Return exactly the line that contains "S₆Se₂VW₃ in Imm2, As_S" and all lines beneath it in the entries, through the very last one.

= = = = =

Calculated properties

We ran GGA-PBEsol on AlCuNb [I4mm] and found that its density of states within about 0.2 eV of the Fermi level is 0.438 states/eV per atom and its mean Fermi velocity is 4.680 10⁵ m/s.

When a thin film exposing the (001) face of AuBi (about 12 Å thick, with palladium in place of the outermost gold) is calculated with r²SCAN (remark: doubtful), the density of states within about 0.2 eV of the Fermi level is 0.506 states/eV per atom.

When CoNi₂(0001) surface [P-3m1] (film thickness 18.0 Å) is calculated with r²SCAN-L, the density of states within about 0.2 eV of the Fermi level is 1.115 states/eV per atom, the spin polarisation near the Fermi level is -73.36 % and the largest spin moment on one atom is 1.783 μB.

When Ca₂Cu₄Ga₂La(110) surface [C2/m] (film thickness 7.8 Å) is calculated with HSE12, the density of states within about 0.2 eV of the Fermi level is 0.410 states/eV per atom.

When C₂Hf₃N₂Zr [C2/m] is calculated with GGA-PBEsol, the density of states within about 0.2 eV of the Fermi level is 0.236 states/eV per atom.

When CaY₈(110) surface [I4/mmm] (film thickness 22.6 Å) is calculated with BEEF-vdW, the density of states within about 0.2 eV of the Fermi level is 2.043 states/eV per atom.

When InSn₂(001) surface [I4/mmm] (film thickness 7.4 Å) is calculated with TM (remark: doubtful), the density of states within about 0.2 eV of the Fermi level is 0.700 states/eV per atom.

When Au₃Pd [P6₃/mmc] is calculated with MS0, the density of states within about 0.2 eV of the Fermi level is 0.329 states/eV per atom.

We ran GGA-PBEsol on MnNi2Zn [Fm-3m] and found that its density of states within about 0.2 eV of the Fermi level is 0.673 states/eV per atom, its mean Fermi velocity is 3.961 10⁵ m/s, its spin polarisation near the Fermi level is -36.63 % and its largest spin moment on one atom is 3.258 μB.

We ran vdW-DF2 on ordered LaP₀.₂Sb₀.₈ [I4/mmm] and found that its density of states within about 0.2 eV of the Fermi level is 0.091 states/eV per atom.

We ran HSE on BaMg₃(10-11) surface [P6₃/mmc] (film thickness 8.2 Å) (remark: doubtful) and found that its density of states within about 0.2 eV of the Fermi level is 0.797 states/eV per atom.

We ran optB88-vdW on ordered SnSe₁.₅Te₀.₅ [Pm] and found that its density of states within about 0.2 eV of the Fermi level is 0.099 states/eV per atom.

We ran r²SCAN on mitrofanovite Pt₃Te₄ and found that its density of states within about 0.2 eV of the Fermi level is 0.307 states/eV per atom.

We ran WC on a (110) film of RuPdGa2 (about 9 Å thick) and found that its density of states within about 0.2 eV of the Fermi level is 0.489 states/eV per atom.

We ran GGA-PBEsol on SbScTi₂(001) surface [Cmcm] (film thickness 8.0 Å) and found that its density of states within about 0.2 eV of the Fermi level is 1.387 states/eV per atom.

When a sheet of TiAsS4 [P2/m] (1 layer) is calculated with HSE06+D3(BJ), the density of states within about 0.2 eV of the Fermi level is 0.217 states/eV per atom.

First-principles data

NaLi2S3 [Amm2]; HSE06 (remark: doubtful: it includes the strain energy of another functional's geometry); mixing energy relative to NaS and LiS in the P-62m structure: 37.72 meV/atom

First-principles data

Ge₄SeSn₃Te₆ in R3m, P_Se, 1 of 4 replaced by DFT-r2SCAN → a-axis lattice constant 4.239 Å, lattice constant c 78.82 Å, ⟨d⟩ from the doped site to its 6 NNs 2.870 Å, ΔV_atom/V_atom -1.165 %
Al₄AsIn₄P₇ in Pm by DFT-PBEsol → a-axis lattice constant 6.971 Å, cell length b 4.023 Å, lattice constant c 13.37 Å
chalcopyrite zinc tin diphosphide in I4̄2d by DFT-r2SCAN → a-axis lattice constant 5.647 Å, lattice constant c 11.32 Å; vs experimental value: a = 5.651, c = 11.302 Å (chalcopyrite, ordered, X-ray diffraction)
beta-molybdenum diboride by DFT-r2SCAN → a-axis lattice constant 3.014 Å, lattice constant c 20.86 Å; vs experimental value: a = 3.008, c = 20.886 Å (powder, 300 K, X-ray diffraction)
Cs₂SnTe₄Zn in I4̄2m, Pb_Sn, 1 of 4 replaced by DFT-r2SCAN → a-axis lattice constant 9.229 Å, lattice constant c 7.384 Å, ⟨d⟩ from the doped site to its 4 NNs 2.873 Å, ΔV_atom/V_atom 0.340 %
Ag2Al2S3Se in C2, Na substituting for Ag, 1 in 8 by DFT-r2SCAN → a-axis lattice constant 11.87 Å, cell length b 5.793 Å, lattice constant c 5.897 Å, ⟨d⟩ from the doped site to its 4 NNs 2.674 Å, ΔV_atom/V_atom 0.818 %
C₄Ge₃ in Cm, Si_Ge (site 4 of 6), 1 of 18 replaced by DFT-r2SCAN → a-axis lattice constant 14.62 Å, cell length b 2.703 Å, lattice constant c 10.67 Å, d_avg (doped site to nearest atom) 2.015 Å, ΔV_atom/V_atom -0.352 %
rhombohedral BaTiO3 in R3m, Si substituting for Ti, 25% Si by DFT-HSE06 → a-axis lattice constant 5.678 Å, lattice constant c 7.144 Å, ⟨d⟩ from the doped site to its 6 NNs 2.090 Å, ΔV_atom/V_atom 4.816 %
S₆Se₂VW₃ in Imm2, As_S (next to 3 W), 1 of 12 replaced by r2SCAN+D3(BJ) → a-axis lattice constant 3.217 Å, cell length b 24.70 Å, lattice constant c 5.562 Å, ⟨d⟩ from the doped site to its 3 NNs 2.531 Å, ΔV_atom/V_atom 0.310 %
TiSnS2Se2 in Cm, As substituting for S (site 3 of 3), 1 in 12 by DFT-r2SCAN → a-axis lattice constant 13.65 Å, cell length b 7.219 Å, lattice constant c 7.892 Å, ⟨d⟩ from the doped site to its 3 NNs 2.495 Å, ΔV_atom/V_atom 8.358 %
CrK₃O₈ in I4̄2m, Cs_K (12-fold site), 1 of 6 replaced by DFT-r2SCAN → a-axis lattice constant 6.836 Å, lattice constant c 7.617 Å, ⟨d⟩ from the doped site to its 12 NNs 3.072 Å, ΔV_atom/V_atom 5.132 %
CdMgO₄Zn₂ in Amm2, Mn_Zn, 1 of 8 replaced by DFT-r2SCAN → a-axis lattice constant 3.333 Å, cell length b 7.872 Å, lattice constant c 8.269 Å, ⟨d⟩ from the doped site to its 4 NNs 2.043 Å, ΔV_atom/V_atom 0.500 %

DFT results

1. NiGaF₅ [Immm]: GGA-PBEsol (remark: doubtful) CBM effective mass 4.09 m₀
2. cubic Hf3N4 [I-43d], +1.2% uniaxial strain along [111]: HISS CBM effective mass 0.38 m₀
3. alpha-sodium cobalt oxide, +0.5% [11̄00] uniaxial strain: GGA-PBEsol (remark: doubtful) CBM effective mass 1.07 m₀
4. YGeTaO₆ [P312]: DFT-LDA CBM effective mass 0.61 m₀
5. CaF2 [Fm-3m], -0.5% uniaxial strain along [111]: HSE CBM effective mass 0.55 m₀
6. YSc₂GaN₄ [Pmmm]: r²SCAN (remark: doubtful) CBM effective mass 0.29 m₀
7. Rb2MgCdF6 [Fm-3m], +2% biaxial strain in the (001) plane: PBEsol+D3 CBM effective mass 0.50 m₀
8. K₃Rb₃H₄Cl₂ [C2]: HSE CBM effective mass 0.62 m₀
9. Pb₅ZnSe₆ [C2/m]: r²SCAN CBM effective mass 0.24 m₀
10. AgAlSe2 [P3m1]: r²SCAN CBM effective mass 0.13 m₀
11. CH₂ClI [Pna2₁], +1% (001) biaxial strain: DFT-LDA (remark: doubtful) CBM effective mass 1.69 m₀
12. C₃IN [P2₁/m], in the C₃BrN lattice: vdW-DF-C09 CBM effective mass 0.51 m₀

= = = = =

YOUR SOLUTION ▸
S₆Se₂VW₃ in Imm2, As_S (next to 3 W), 1 of 12 replaced by r2SCAN+D3(BJ) → a-axis lattice constant 3.217 Å, cell length b 24.70 Å, lattice constant c 5.562 Å, ⟨d⟩ from the doped site to its 3 NNs 2.531 Å, ΔV_atom/V_atom 0.310 %
TiSnS2Se2 in Cm, As substituting for S (site 3 of 3), 1 in 12 by DFT-r2SCAN → a-axis lattice constant 13.65 Å, cell length b 7.219 Å, lattice constant c 7.892 Å, ⟨d⟩ from the doped site to its 3 NNs 2.495 Å, ΔV_atom/V_atom 8.358 %
CrK₃O₈ in I4̄2m, Cs_K (12-fold site), 1 of 6 replaced by DFT-r2SCAN → a-axis lattice constant 6.836 Å, lattice constant c 7.617 Å, ⟨d⟩ from the doped site to its 12 NNs 3.072 Å, ΔV_atom/V_atom 5.132 %
CdMgO₄Zn₂ in Amm2, Mn_Zn, 1 of 8 replaced by DFT-r2SCAN → a-axis lattice constant 3.333 Å, cell length b 7.872 Å, lattice constant c 8.269 Å, ⟨d⟩ from the doped site to its 4 NNs 2.043 Å, ΔV_atom/V_atom 0.500 %

DFT results

1. NiGaF₅ [Immm]: GGA-PBEsol (remark: doubtful) CBM effective mass 4.09 m₀
2. cubic Hf3N4 [I-43d], +1.2% uniaxial strain along [111]: HISS CBM effective mass 0.38 m₀
3. alpha-sodium cobalt oxide, +0.5% [11̄00] uniaxial strain: GGA-PBEsol (remark: doubtful) CBM effective mass 1.07 m₀
4. YGeTaO₆ [P312]: DFT-LDA CBM effective mass 0.61 m₀
5. CaF2 [Fm-3m], -0.5% uniaxial strain along [111]: HSE CBM effective mass 0.55 m₀
6. YSc₂GaN₄ [Pmmm]: r²SCAN (remark: doubtful) CBM effective mass 0.29 m₀
7. Rb2MgCdF6 [Fm-3m], +2% biaxial strain in the (001) plane: PBEsol+D3 CBM effective mass 0.50 m₀
8. K₃Rb₃H₄Cl₂ [C2]: HSE CBM effective mass 0.62 m₀
9. Pb₅ZnSe₆ [C2/m]: r²SCAN CBM effective mass 0.24 m₀
10. AgAlSe2 [P3m1]: r²SCAN CBM effective mass 0.13 m₀
11. CH₂ClI [Pna2₁], +1% (001) biaxial strain: DFT-LDA (remark: doubtful) CBM effective mass 1.69 m₀
12. C₃IN [P2₁/m], in the C₃BrN lattice: vdW-DF-C09 CBM effective mass 0.51 m₀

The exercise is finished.